Tintarn wrote: Let $\mathbb{R}^+$ be the set of all positive real numbers. Find all functions $f: \mathbb{R}^+\to\mathbb{R}^+$ such that \[ \frac{f(a)}{1+a+ca}+\frac{f(b)}{1+b+ab}+\frac{f(c)}{1+c+bc} = 1 \]for all $a,b,c \in \mathbb{R}^+$ that satisfy $abc=1$. Replacing $(a,b,c)$ by $(x,y,\frac 1{xy})$, property becomes Assertion $P(x,y)$ : $yf(x)+f(y)+xyf(\frac 1{xy})=xy+y+1$ $\forall x,y>0$ Subtracting $P(y,x)$ from $P(x,y)$, we get $yf(x)+f(y)-xf(y)-f(x)=y-x$ Setting there $y=2$, we get $f(x)=x(f(2)-1)+(2-f(2))$ Plugging $f(x)=ax+b$ in $P(x,y)$, we get $a+b=1$ and so $\boxed{f(x)=ax+1-a\quad\forall x>0}$, which indeed fits, whatever is $a\in[0,1]$ (this condition to match $f(x)>0$ $\forall x>0$)

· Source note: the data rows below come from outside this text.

Calculations on CdI2-type hafnium diselenide with PET-MAD-S 1.6+D3(BJ) (machine-learned potential) (remark: without LO-TO splitting) yield a top zone-centre optical mode of 229 cm⁻¹.

In the lab, CClN (Pmmn) at ambient pressure shows a highest zone-centre phonon of 2210 cm⁻¹ (polycrystal, 78 K, Raman). With HSE06+D3, we obtain for orthorhombic CClN (space group Pmmn, orthorhombic) (under 6 GPa) (remark: without LO-TO splitting) a top zone-centre optical mode of 2374 cm⁻¹.

With DFT-r2SCAN, we obtain for NbSi (space group Pnma) a lowest zone-center optical phonon frequency (negative if imaginary) of 129.2 cm⁻¹.

With MACE-MPA-0+D3(BJ) (machine-learned potential), we obtain for triclinic RhO2F6 (space group P-1, triclinic) (under 4 GPa) a lowest zone-center optical phonon frequency (negative if imaginary) of 77.00 cm⁻¹.

Calculations on GaAl2PBi2 (space group P3m1) (on the lattice of GaAl2PSb2) with MS2 yield a density of states within about 0.2 eV of the Fermi energy of 0.072 states/eV per atom.

With MEAM (force field), we obtain for monoclinic MnCoNi10 (space group C2/m, monoclinic) a shear modulus (VRH average) of 85.27 GPa, a polycrystalline Young's modulus (Hill) of 222.1 GPa, a highest Γ-point phonon frequency of the simulation cell of 320.1 cm⁻¹, a formation energy referenced to the Cmmm phases of MnNi5 and CoNi5 of 0.960 meV/atom, a νH of 0.302 and a longitudinal wave velocity of the polycrystalline aggregate of 5.858 km/s.

Calculations on tetragonal PdAg8 (space group I4/mmm, tetragonal) with DFT-r2SCAN (remark: doubtful: the k-mesh, or the interpolation on it, may be too coarse) yield a lattice parameter a of 8.683 Å and a unit-cell parameter c of 4.049 Å.

Calculations on K2TlI3 (space group Immm) with DFT-r2SCAN yield a low-frequency dielectric constant of 9.

Calculations on HfV2C2 (space group R-3m) with AM05 yield an enthalpy of formation of -0.6 eV atom⁻¹.

Calculations on orthorhombic Sc3As2S (space group Immm, orthorhombic) (under 10 GPa) with MS-B86bl yield a calculated energy gap of 0.0 eV.

Calculations on Mg3ZnGe2O8 (space group Cm) with DFT-r2SCAN yield a CBM effective mass of 0.32 mₑ.

With DFT (LDA), we obtain for tetragonal Pt4GeSi (space group P4/mmm, tetragonal) a density of states within about 0.2 eV of the Fermi energy of 0.278 states/eV per atom.

With DFT-PBEsol, we obtain for tetragonal HfCuGe (space group P4/nmm, tetragonal) an atomic volume of 16 A^3/atom.

With DFT-PBEsol, we obtain for tetragonal LaRhNiGa2 (space group I-4m2, tetragonal) (lattice parameters set to SrRhNiGa2 values) an ab-plane electron-phonon resistivity at 300 K of 59.90 μΩ·cm, a ρph(300 K) along c of 20.11 μΩ·cm, an EPC constant λ of 0.608 and a conduction-electron mean free path at 300 K of 4.027 nm.

Calculations on tetragonal ZrCo2As2 (space group I4/mmm, tetragonal) with DFT-r2SCAN yield a density of states within about 0.2 eV of the Fermi energy of 0.369 states/eV per atom, a spin polarization near EF of -13.44 % and a largest single-site spin moment (m_max) of 0.776 μB.

With DFT (LDA), we obtain for cubic Co2AlSi (space group Fm-3m, cubic) ((110) in-plane biaxial strain of +0.8%) a net magnetic moment μ of 0.2 μB/atom.

With PET-OMat-S (machine-learned potential), we obtain for ZrIrGa5 (space group P4/mmm) a lowest zone-center optical phonon frequency (negative if imaginary) of 88.15 cm⁻¹.

With DFT (LDA), we obtain for rhombohedral Al4PAs2Sb (space group R3m, rhombohedral) (under 3 GPa) an atomic volume of 23 A^3/atom.

With mBEEF, we obtain for triclinic Sc4LiMg (space group P-1, triclinic) (remark: doubtful: the cells may differ in a second way, such as a distortion that only some of them made, so their differences needn't come from the stated change) a density of states within about 0.4 eV of the Fermi energy of 1.114 states/eV per atom.

Calculations on tetragonal ScPtPd2 (space group P4/mmm, tetragonal) with mBEEF yield a density of states within about 0.2 eV of the Fermi energy of 0.707 states/eV per atom and a Fermi velocity averaged over the Fermi surface of 3.842 10⁵ m/s.

With rMS-RPBEl, we obtain for tetragonal Mo3Si2 (space group P4/mbm, tetragonal) an enthalpy of formation of -0.2 eV atom⁻¹.

With TM, we obtain for YLuV2Se8 (space group I-4) (+1.5% biaxial strain in the (001) plane, other dimensions held) a strain energy of 5.238 meV/atom and an average in-plane normal stress (+ tensile, − compressive) of 2.255 GPa.

With HISS+SOC, we obtain for CsCP (space group R3m) an elastic Debye temperature θD of 97.57 K.

Calculations on triclinic MgBeSnPbP2As2 (space group P1, triclinic) with DFT (LDA) (remark: doubtful: it includes the strain energy of another functional's geometry) yield an enthalpy of formation of -0.1 eV atom⁻¹.

With DFT-r2SCAN, we obtain for monoclinic Sn2STe (space group Cm, monoclinic) an atomic volume of 29 A^3/atom.

With SG4, we obtain for orthorhombic BaSrMgAs2 (space group Cmc2_1, orthorhombic) (under 2 GPa) a calculated energy gap of 0.7 eV.

Calculations on triclinic GaAlSTeSe (space group P1, triclinic) with MS2 yield a calculated energy gap of 2.4 eV.

With DFT-r2SCAN, we obtain for orthorhombic InGaAsBi (space group I2_12_12_1, orthorhombic) (remark: without LO-TO splitting) a top zone-centre optical mode of 221 cm⁻¹.

Calculations on monoclinic BaSrAu2Sn (space group C2, monoclinic) with rev-vdW-DF2 yield a calculated energy gap of 0.0 eV.

With WC, we obtain for ScCuIn (space group F-43m) a density of states within about 0.2 eV of the Fermi energy of 1.159 states/eV per atom and a Fermi velocity averaged over the Fermi surface of 2.735 10⁵ m/s.

In experiments on unstrained SiC (3C, F-43m), the smallest direct gap is 6.0 eV (298 K). With HISS, we obtain for 3C-silicon carbide (space group F-43m, cubic) ((111) in-plane biaxial strain of +1.5%) a calculated direct band gap of 6.289 eV.

Calculations on hexagonal TiVAlN (space group P-6m2, hexagonal) with DFT-PBEsol yield a C33 of 336.0 GPa, a C44 of 143.0 GPa, a νH of 0.208, a longitudinal wave velocity of the polycrystalline aggregate of 8.527 km/s, a polycrystalline transverse sound velocity of 5.179 km/s and an elastic Debye temperature θD of 741.9 K.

First get rid of $abc=1$ by taking $a=\frac{x}{y}, b=\frac{y}{z}, c=\frac{z}{x}$ so that the F.E. becomes: \[y \cdot f \left(\frac{x}{y} \right)+z \cdot f \left(\frac{y}{z} \right)+x \cdot f \left(\frac{z}{x} \right)=x+y+z \]Denote $P(x,y,z)$ as the assertion of this F.E., then $P(1,1,1)$ gives $f(1)=1$ clearly, $P(x,t,t)$ gives: \[t \cdot f \left(\frac{x}{t} \right)+x \cdot f \left(\frac{t}{x} \right)=x+t \]The way we use this on the original F.E. to get that (call it $Q(x,y,z)$): \[ z \cdot f \left(\frac{y}{z} \right)+x \cdot f \left( \frac{z}{x} \right)=x \cdot f \left(\frac{y}{x} \right)+z \]Take $(y,z) \to (xy,xz)$ to get that $z \cdot f \left(\frac{y}{z} \right)+f(z)=f(y)+z$, now take $y=xz$ here again to get that $zf(x)+f(z)=f(xz)+z$ for all positive reals $x,z$ which now by symetry gives $zf(x)+f(z)+x=xf(z)+f(x)+z$ and clearly from here setting $z$ constant gives $f(x)=ax+b$ for some $a,b>0$, and replacing gives $b=1-a$ and $a \le 1$, thus we are done .